* TASK STATEMENT *
Reproduce the section of the listing that begins at the line containing "First-principles data" and finishes at the line containing "Answer: calculated smallest". Include both end lines and nothing beyond them.

* MATERIAL SUPPLIED *
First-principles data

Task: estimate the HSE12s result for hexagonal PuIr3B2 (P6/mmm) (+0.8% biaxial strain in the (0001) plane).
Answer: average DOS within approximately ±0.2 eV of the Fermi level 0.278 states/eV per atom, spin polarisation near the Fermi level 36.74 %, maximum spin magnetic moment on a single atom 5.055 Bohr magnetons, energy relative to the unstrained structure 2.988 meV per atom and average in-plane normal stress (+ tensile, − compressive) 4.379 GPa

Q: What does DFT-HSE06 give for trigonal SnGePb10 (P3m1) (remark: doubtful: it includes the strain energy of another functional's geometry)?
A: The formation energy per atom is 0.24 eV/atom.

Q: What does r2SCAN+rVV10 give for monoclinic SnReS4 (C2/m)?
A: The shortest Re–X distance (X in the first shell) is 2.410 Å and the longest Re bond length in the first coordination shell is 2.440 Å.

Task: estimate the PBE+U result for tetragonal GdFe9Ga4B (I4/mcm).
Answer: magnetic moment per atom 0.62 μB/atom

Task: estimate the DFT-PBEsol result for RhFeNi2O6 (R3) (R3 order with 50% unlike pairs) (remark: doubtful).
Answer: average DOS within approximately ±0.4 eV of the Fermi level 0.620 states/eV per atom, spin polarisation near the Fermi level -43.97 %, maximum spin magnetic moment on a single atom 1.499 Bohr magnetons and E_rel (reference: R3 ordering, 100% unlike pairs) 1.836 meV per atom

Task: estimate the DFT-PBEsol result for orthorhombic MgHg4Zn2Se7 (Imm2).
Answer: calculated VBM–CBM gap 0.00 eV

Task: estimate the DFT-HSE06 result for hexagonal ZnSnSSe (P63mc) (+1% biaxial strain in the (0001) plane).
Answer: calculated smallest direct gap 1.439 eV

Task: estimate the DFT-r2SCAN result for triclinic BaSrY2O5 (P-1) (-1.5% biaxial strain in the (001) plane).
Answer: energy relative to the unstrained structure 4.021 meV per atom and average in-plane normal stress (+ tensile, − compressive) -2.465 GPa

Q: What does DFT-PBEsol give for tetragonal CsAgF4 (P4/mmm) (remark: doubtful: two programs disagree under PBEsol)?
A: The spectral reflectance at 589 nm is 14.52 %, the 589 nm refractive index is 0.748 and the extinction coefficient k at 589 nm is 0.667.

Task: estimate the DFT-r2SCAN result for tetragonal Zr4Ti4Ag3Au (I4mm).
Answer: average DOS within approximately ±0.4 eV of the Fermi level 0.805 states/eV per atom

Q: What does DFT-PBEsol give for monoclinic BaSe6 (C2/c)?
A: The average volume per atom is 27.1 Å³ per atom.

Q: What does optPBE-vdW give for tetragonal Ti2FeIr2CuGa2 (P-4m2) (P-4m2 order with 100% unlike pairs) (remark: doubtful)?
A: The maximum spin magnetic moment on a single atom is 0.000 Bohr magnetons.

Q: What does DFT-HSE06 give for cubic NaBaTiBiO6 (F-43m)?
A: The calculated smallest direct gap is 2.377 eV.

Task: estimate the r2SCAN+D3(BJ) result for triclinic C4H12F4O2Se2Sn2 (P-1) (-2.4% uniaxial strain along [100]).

--

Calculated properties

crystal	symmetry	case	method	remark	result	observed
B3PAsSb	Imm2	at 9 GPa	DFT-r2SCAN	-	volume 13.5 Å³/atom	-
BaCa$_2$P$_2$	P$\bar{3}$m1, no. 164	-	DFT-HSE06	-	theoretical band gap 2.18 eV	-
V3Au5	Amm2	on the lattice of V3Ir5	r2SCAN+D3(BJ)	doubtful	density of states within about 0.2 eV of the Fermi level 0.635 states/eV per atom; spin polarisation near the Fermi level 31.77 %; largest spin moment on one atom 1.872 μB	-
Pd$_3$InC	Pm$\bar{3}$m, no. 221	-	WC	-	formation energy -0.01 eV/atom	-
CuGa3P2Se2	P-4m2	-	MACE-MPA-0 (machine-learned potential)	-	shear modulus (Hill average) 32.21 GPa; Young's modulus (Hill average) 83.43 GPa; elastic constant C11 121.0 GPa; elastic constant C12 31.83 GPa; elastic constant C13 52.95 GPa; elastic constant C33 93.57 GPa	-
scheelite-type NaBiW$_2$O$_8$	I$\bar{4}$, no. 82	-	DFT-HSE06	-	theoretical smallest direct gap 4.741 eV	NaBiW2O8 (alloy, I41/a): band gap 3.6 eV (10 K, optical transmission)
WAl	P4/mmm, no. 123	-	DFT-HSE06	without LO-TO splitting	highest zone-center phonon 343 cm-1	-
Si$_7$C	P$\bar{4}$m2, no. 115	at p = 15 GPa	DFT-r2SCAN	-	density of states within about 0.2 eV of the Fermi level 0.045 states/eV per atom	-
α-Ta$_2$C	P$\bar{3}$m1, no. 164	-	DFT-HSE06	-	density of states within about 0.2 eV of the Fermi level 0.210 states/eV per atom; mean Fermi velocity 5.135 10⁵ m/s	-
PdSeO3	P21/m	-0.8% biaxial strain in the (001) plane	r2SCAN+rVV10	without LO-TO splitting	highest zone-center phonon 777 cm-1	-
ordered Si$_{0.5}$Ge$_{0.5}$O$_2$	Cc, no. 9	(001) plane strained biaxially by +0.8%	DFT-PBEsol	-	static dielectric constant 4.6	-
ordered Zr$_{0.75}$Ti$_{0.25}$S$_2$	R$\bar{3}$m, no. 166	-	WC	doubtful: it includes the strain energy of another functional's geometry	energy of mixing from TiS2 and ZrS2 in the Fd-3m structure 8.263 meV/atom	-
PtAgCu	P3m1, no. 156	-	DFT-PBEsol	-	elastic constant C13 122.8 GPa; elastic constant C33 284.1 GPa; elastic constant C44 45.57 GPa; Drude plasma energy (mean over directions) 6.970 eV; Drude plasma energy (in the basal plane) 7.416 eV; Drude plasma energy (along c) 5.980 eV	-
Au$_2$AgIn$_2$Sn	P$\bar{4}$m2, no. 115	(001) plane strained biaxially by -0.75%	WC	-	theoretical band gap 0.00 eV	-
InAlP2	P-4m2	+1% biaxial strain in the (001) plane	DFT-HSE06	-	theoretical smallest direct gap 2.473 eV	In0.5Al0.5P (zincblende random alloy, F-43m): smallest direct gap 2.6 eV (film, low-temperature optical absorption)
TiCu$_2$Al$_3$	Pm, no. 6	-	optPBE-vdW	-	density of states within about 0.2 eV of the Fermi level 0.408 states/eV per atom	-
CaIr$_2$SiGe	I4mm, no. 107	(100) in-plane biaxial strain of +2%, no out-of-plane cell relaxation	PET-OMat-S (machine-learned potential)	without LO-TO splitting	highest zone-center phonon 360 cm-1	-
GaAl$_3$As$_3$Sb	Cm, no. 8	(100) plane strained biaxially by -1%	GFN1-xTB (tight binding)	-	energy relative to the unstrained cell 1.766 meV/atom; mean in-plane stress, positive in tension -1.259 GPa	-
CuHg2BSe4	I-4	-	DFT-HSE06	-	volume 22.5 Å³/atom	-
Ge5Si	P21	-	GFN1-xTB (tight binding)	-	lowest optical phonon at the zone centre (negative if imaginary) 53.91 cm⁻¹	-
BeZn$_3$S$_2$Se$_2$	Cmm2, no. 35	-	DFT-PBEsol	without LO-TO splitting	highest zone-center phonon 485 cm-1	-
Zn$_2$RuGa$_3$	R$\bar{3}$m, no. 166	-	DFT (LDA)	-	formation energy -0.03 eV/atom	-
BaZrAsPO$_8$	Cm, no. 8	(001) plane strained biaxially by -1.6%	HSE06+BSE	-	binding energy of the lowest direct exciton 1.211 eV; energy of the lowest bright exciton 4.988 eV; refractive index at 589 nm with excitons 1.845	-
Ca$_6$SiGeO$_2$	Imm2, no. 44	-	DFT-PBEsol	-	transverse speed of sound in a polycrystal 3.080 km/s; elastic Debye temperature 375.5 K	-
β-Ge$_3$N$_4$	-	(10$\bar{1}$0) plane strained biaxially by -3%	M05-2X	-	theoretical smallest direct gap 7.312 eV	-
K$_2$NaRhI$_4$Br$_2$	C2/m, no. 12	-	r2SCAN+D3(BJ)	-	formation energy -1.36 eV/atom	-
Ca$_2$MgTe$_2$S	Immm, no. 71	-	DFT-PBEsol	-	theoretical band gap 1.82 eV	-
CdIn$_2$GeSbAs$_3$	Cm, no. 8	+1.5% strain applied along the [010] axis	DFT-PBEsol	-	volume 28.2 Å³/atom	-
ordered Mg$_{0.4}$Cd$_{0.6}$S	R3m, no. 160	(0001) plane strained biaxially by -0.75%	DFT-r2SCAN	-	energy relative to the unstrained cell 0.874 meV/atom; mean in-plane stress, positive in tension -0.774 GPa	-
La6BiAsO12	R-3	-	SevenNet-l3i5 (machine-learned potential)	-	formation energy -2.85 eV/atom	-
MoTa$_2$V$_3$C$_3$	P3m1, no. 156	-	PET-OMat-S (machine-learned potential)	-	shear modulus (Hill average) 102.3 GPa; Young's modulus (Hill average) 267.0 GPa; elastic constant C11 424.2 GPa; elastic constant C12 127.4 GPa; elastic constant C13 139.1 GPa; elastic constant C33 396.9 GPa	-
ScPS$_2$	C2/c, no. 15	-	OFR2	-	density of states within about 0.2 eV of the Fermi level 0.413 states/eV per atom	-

* PROBLEM SOLUTION *
First-principles data

Task: estimate the HSE12s result for hexagonal PuIr3B2 (P6/mmm) (+0.8% biaxial strain in the (0001) plane).
Answer: average DOS within approximately ±0.2 eV of the Fermi level 0.278 states/eV per atom, spin polarisation near the Fermi level 36.74 %, maximum spin magnetic moment on a single atom 5.055 Bohr magnetons, energy relative to the unstrained structure 2.988 meV per atom and average in-plane normal stress (+ tensile, − compressive) 4.379 GPa

Q: What does DFT-HSE06 give for trigonal SnGePb10 (P3m1) (remark: doubtful: it includes the strain energy of another functional's geometry)?
A: The formation energy per atom is 0.24 eV/atom.

Q: What does r2SCAN+rVV10 give for monoclinic SnReS4 (C2/m)?
A: The shortest Re–X distance (X in the first shell) is 2.410 Å and the longest Re bond length in the first coordination shell is 2.440 Å.

Task: estimate the PBE+U result for tetragonal GdFe9Ga4B (I4/mcm).
Answer: magnetic moment per atom 0.62 μB/atom

Task: estimate the DFT-PBEsol result for RhFeNi2O6 (R3) (R3 order with 50% unlike pairs) (remark: doubtful).
Answer: average DOS within approximately ±0.4 eV of the Fermi level 0.620 states/eV per atom, spin polarisation near the Fermi level -43.97 %, maximum spin magnetic moment on a single atom 1.499 Bohr magnetons and E_rel (reference: R3 ordering, 100% unlike pairs) 1.836 meV per atom

Task: estimate the DFT-PBEsol result for orthorhombic MgHg4Zn2Se7 (Imm2).
Answer: calculated VBM–CBM gap 0.00 eV

Task: estimate the DFT-HSE06 result for hexagonal ZnSnSSe (P63mc) (+1% biaxial strain in the (0001) plane).
Answer: calculated smallest direct gap 1.439 eV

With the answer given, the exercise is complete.